Hello
In the function ibgda_poll_cq, the action of polling CQEs (Completion Queue Entries) is performed. However, it always reads a CQE with an index of 0, instead of reading each CQE in the CQ (Completion Queue) sequentially.The variable cqe64 has never been updated. I really can’t figure out why this is the case. Could you please help me understand this? Thank you very much!
ibgda_poll_cq source code :
nvshmem_src\src\include\non_abi\device\pt-to-pt\ibgda_device.cuh:
__device__ static inline int ibgda_poll_cq(nvshmemi_ibgda_device_cq_t *cq, uint64_t idx,
int *error) {
int status = 0;
struct mlx5_cqe64 *cqe64 = (struct mlx5_cqe64 *)cq->cqe;
const uint32_t ncqes = cq->ncqes;
uint8_t opown;
uint8_t opcode;
uint16_t wqe_counter;
uint16_t new_wqe_counter;
#ifdef NVSHMEM_TIMEOUT_DEVICE_POLLING
uint64_t start = ibgda_query_globaltimer();
uint64_t now;
#endif
uint64_t cons_idx = ibgda_atomic_read(cq->cons_idx);
uint64_t new_cons_idx;
assert(likely(cq->qp_type == NVSHMEMI_IBGDA_DEVICE_QP_TYPE_DCI ||
cq->qp_type == NVSHMEMI_IBGDA_DEVICE_QP_TYPE_RC));
if (unlikely(cons_idx >= idx)) goto out;
#ifdef NVSHMEM_IBGDA_DEBUG
// We can skip opcode == MLX5_CQE_INVALID check because we have already
// initialized the CQ buffer to 0xff. With the QP depth range we enforce,
// cons_idx cannot progress unless wqe_counter read from the CQ buffer is
// a valid value.
do {
opown = ibgda_atomic_read(&cqe64->op_own);
opcode = opown >> 4;
#ifdef NVSHMEM_TIMEOUT_DEVICE_POLLING
// TODO: Integrate timeout handler with the core NVSHMEM
now = ibgda_query_globaltimer();
status = ibgda_check_poll_timeout(cq, now, start, idx, error);
if (status != 0) goto check_opcode;
#endif /* NVSHMEM_TIMEOUT_DEVICE_POLLING */
} while (unlikely(opcode == MLX5_CQE_INVALID));
// Prevent reordering of the opcode wait above
IBGDA_MFENCE();
#endif /* NVSHMEM_IBGDA_DEBUG */
#ifdef NVSHMEM_TIMEOUT_DEVICE_POLLING
start = ibgda_query_globaltimer();
#endif
// If idx is a lot greater than cons_idx, we might get incorrect result due
// to wqe_counter wraparound. We need to check prod_idx to be sure that idx
// has already been submitted.
while (unlikely(ibgda_atomic_read(cq->prod_idx) < idx))
;
IBGDA_MFENCE();
do {
new_wqe_counter = ibgda_atomic_read(&cqe64->wqe_counter);
new_wqe_counter = BSWAP16(new_wqe_counter);
#ifdef NVSHMEM_TIMEOUT_DEVICE_POLLING
now = ibgda_query_globaltimer();
status = ibgda_check_poll_timeout(cq, now, start, idx, error);
if (status != 0) goto check_opcode;
// Observe progress. Reset the timer.
if (new_wqe_counter != wqe_counter) start = now;
#endif
wqe_counter = new_wqe_counter;
// Another thread may have updated cons_idx.

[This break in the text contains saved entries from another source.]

Surrogate-model predictions

film of tetragonal Nb3B2(100) on rhombohedral NaScO2(10-14)
functional: ML-estimated r2SCAN+rVV10
remark: this method failed a lab check: work of separation
W_sep: 1.68 J/m2

film of TiSi2(010) [Cmcm] on tetragonal ZrO2(100)
functional: ML-estimated r2SCAN+rVV10
remark: this method failed a lab check: work of separation
W_sep: 2.56 J/m2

These calculated values have been blurred a little, so none is exact

monoclinic HfO2, O vacancy beside Sc on the Hf site / approximate HSE06 / charge-conserving binding energy for Sc_Hf(-1) + v_O(-1) → Sc_Hf–v_O(-2): 0.08 eV
4H-SiC (P63mc), F on C's site next to Sc on Si's site / approximate HSE06 / neutral complex dissociation energy: 4.38 eV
Surrogate-model predictions

Crystal; Functional; W_sep [J/m2]
P21/c HfO2(10-1) on Pmc21 AlInN2(110) [wurtzite (10-10)]; estimated r2SCAN+rVV10; 2.27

cons_idx = ibgda_atomic_read(cq->cons_idx);
if (likely(cons_idx >= idx)) goto out;
}
// NOTE: This while loop is part of do while above.
// wqe_counter is the HW consumer index. However, we always maintain index
// + 1 in SW. To be able to compare with idx, we need to use wqe_counter +
// 1. Because wqe_counter is uint16_t, it may wraparound. Still we know for
// sure that if idx - wqe_counter - 1 < ncqes, wqe_counter + 1 is less than
// idx, and thus we need to wait. We don't need to wait when idx ==
// wqe_counter + 1. That's why we use - (uint16_t)2 here to make this case
// wraparound.
while (unlikely(((uint16_t)((uint16_t)idx - wqe_counter - (uint16_t)2) < ncqes)));
// new_cons_idx is uint64_t but wqe_counter is uint16_t. Thus, we get the
// MSB from idx. We also need to take care of wraparound.
++wqe_counter;
new_cons_idx =
(idx & ~(0xffffULL) | wqe_counter) + (((uint16_t)idx > wqe_counter) ? 0x10000ULL : 0x0);
atomicMax((unsigned long long int *)cq->cons_idx, (unsigned long long int)new_cons_idx);
#ifdef NVSHMEM_TIMEOUT_DEVICE_POLLING
check_opcode:
#endif
// NVSHMEM always treats CQE errors as fatal.
// Even if this error doesn't belong to the CQE in cons_idx,
// we will just report and terminate the process.
opown = ibgda_atomic_read(&cqe64->op_own);
opcode = opown >> 4;
if (unlikely(opcode == MLX5_CQE_REQ_ERR)) {
ibgda_mlx5_err_cqe_t *cqe_err = (ibgda_mlx5_err_cqe_t *)cqe64;
*error = cqe_err->syndrome;
#ifdef NVSHMEM_IBGDA_DEBUG
__be16 wqe_counter = ibgda_atomic_read(&cqe_err->wqe_counter);
__be32 s_wqe_opcode_qpn = ibgda_atomic_read(&cqe_err->s_wqe_opcode_qpn);
printf(
"[%d] got completion with err:\n"
" syndrome=%#x, vendor_err_synd=%#x, hw_err_synd=%#x, hw_synd_type=%#x,\n"
" wqe_counter=%#x, s_wqe_opcode_qpn=%#x,\n"
" cqn=%#x, cons_idx=%#lx, prod_idx=%#lx, idx=%#lx\n",
nvshmemi_device_state_d.mype, cqe_err->syndrome, cqe_err->vendor_err_synd,
cqe_err->hw_err_synd, cqe_err->hw_synd_type, BSWAP16(wqe_counter),
BSWAP32(s_wqe_opcode_qpn), cq->cqn, cons_idx, ibgda_atomic_read(cq->prod_idx), idx);
#endif /* NVSHMEM_IBGDA_DEBUG */
status = -1;
}
out:
// Prevent reordering of this function and subsequent instructions
IBGDA_MFENCE();
return status;
}